For Paula Diaconescu, an associate professor of chemistry at the university, having an ACS PRF grant allowed her to explore new directions in her research. In 2011, she obtained a two-year, $100,000 grant, which helped to fund a postdoctoral scholar with expertise in the new area she was interested in. This year, they published the results of that project, which is now one of the two major research projects she’s leading.
“What keeps things exciting, at least for me as a professor, is finding new areas to work in. If I think I can make an impact and I can bring my expertise to a relatively new field, then I want to work in that area,” she says. “That’s what the ACS PRF grant allowed us to do, to reinvent ourselves.”

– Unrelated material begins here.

CoSi2 in Fm-3m, No. 225, freestanding (100) thin film (t = 0.71 nm), 5 atomic layers thick, Si-terminated top and bottom, top side covered with 7.1 ordered O adatoms per nm², current in the [011] direction at 300 K, site-projected within atomic spheres by r²SCAN → G_ads/G_total (ballistic, adsorbed O) 5.1 %, fraction of the ballistic conductance carried by layer 1 from the top (Si) 11.6 %, fraction of the ballistic conductance carried by layer 2 from the top (Co) 28.8 %, fraction of the ballistic conductance carried by layer 3 from the top (Si) 5.6 %, fraction of the ballistic conductance carried by layer 4 from the top (Co) 31.2 %, fraction of the ballistic conductance carried by layer 5 from the top (Si) 17.7 %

Darlene K. Taylor, an associate professor of chemistry at North Carolina Central University, a primarily undergraduate institution, says her own ACS PRF grant was the first grant she received as a new professor. “When I started as an assistant professor here, there was no start-up package,” she says. “Imagine coming into a lab and all you had was a computer and some glassware.” She says the $35,000 in funding helped her purchase supplies and travel to conferences.
“It’s been a huge jump start for me in getting my career going,” she says. The ACS PRF grant has led to her getting additional funding, which allowed her to bring a colleague from another minority-serving institution to work in her lab for the summer and to travel with the colleague to present a poster together at a scientific conference.
Brian C. Goess, an associate professor of chemistry at Furman University, says he considers the ACS PRF grant he received “to be the single most important source of funding and support in my early independent career.” Having received a grant in his first year as a faculty member, Goess was able to hire several undergraduates to work in his lab. “I trained 45 undergraduates in my first nine years here at Furman, and 20% of them were funded directly through the Petroleum Research Fund,” he says. “Without PRF, those students would not have been able to have a research experience in my lab, and my lab would have been less productive.”
These personal stories, along with the new survey results, “strongly support what we’ve been doing,” Siatkowski says. “I hope these results show that ACS PRF has had a major impact in people’s careers, their research, getting tenure, and initiating new areas of research.”